John and Tony are two chaps in search of a holiday, which always begins with weak teas in their favourite caff, manned by Harry, the kind of fellow you ask about his children (he hasn't got any). Starring himself as John, Hegley has recruited as Tony the excellent Simon Munnery, the man who confected the gorgeously accurate Trotskyist Alan Parker Urban Warrior, and the brilliantly original League Against Tedium.
Their first foray is to a campsite run by the eccentric Major Robbins, a military man who confiscates their speaking dog, Herman Hessian (even though he's made of hessian) because the rules mandate it (even though he wrote them himself).
In its opening moments, Hegley's piece promises to be an exceptional work for radio - fast, quirky, and deeply individual. Alas, the first episode couldn't keep it up. For some of the time it lapsed into the familiar tricks - signposted bathos, laboured jokes, and arch repartee - that we've come to expect of Graham Shuttleworth.

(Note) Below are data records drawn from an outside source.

Calculated properties

YAl3N4 (Cm), Ga on Y's site, an ordered alloy by r²SCAN with HSE06 band edges + a polaron self-interaction correction (remark: a charge may not be stable; such peaks were too low in GaN) => PL band maximum ħω_max for radiative capture of a CBM electron in charge state +1 2.48 eV
bixbyite In2O3 (Ia-3), point defect B_{In}, on the 24d site with 6 O neighbours at a mean 2.19 Å by r²SCAN with HSE06 band edges + a polaron self-interaction correction (remark: a charge may not be stable; such peaks were too low in GaN) => PL band maximum ħω_max for radiative capture of a CBM electron in charge state +1 0.66 eV
α-quartz SiO2 (P3221), point defect N_{O} by r²SCAN with HSE06 band edges (remark: such peaks were too low in GaN; this method missed its lab check on levels) => PL band maximum ħω_max for radiative capture of a CBM electron in charge state 0 2.75 eV
beta-Si3N4 (P63/m), B on Si's site by r²SCAN with HSE06 band edges (remark: such peaks were too low in GaN; this method missed its lab check on levels) => PL band maximum ħω_max for radiative capture of a CBM electron in charge state 0 3.93 eV
HfO2 (Pca21), Pd on Hf's site by r²SCAN with HSE06 band edges (remark: such peaks were too low in GaN) => PL band maximum ħω_max for radiative capture of a CBM electron in charge state -1 2.02 eV
cubic BAs, point defect H_{i} by r²SCAN with HSE06 band edges (remark: such peaks were too low in GaN; not checked against measurements) => emission peak energy for radiative hole capture in charge state -1 0.52 eV
γ-InSe, point defect B_{Se}, on the 3a site with 3 In neighbours at a mean 2.65 Å by r²SCAN+rVV10 with HSE06 band edges (remark: such peaks were too low in GaN) => PL band maximum ħω_max for radiative capture of a CBM electron in charge state 0 0.50 eV
Cu2O (Pn-3m), point defect Cd_{Cu} by r²SCAN with HSE06 band edges (remark: such peaks were too low in GaN; this method missed its lab check on levels) => emission peak energy for radiative hole capture in charge state 0 1.10 eV
zinc-blende ZnTe, point defect Hf_{Zn} by r²SCAN+rVV10 with HSE06 band edges (remark: such peaks were too low in GaN) => PL band maximum ħω_max for radiative capture of a CBM electron in charge state +2 1.17 eV
C-type Y2O3, point defect Si_{O} by r²SCAN with HSE06 band edges (remark: an unsure finite-size correction; such peaks were too low in GaN) => emission peak energy for radiative hole capture in charge state +3 2.28 eV
2H-WS2 (P63/mmc), Ir on W's site by r²SCAN+rVV10 with HSE06 band edges (remark: such peaks were too low in GaN) => emission peak energy for radiative hole capture in charge state -1 0.67 eV
monoclinic ZrO2 (P21/c), interstitial Ru by r²SCAN with HSE06 band edges (remark: a lower state may be missing; such peaks were too low in GaN) => emission peak energy for radiative hole capture in charge state +1 1.34 eV
CaF2 (Fm-3m), point defect Ru_{i} by r²SCAN with HSE06 band edges (remark: a lower state may be missing; an unsure finite-size correction; such peaks were too low in GaN) => PL band maximum ħω_max for radiative capture of a CBM electron in charge state +2 3.29 eV
cubic InP (F-43m), point defect Fe_{In} by r²SCAN+rVV10 with HSE06 band edges (remark: such peaks were too low in GaN; this method missed its lab check on levels) => emission peak energy for radiative hole capture in charge state -1 0.80 eV
Al2MgO4 spinel (Fd-3m), point defect In_{Al} by r²SCAN with HSE06 band edges (remark: may be too deep; such peaks were too low in GaN) => emission peak energy for radiative hole capture in charge state -2 4.92 eV
cristobalite-like GeSe2 (I-42d), Ti on Ge's site by r²SCAN+rVV10 with HSE06 band edges (remark: a charge may not be stable; such peaks were too low in GaN; this method missed its lab check on levels) => emission peak energy for radiative hole capture in charge state -1 1.53 eV
wurtzite BeO (P63mc), point defect Si_{O} by r²SCAN with HSE06 band edges (remark: such peaks were too low in GaN) => emission peak energy for radiative hole capture in charge state 0 3.80 eV
wurtzite AlN (P63mc), Zn on Al's site by r²SCAN with HSE06 band edges + a polaron self-interaction correction (remark: such peaks were too low in GaN; this method missed its lab check on levels) => PL band maximum ħω_max for radiative capture of a CBM electron in charge state 0 3.78 eV
YAG (Al5Y3O12) (Ia-3d), point defect Na_{Y} by r²SCAN with HSE06 band edges + a polaron self-interaction correction (remark: such peaks were too low in GaN) => PL band maximum ħω_max for radiative capture of a CBM electron in charge state -1 2.90 eV
wurtzite GaN (P63mc), Pd on Ga's site by r²SCAN with HSE06 band edges (remark: such peaks were too low in GaN) => emission peak energy for radiative hole capture in charge state -1 1.76 eV
ferroelectric LiNbO3 (R3c), Mo on Li's site by r²SCAN with HSE06 band edges (remark: an unsure finite-size correction; such peaks were too low in GaN) => emission peak energy for radiative hole capture in charge state +4 1.67 eV
cubic BN, point defect W_{B} by r²SCAN with HSE06 band edges (remark: an unsure finite-size correction; such peaks were too low in GaN) => PL band maximum ħω_max for radiative capture of a CBM electron in charge state +2 3.87 eV
alpha-Al2O3 (R-3c), point defect P_{O} by r²SCAN with HSE06 band edges (remark: such peaks were too low in GaN; this method missed its lab check on levels) => emission peak energy for radiative hole capture in charge state -1 3.42 eV
diamond cubic Si (Fd-3m), Mn on Si's site by r²SCAN with HSE06 band edges (remark: such peaks were too low in GaN; this method missed its lab check on levels) => emission peak energy for radiative hole capture in charge state -1 0.72 eV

But there was still plenty to enjoy, and touches of genuine inventive wit. Such as Major Robbins' Wife (as she insists on being called), who delivers a manifesto about being a separate person from her husband, and wants to cosy up to John's sleeping-bag. When John wonders what her husband would think of this, she phones him on her mobile to find out. The major, she reports, considers John obsessed with ownership. Hardly surprising, since the major has made off with a couple of John and Tony's bicycle wheels, which he immediately flogs to a nearby bicycle shop.
Hegley splendidly guys the whole mythology of camping, campsites, and scouting (their tent is a pair of blankets joined by safety-pins), down to the lights-out reminiscence of an abortive adolescent kiss, all nicely underscored by Nigel Piper's organ-grinder music. Hegley and Munnery turn in strikingly underplayed, chatty performances, which at times sound improvised. It will be interesting to see how he develops this pair of baffled, bemused tenters without overplaying the bloke thing.
Faux-naif jokes and surreal whimsy are two a penny today. But when Hegley isn't straining after easy, fey laughs, his quizzical questioning about the way things are is endearing.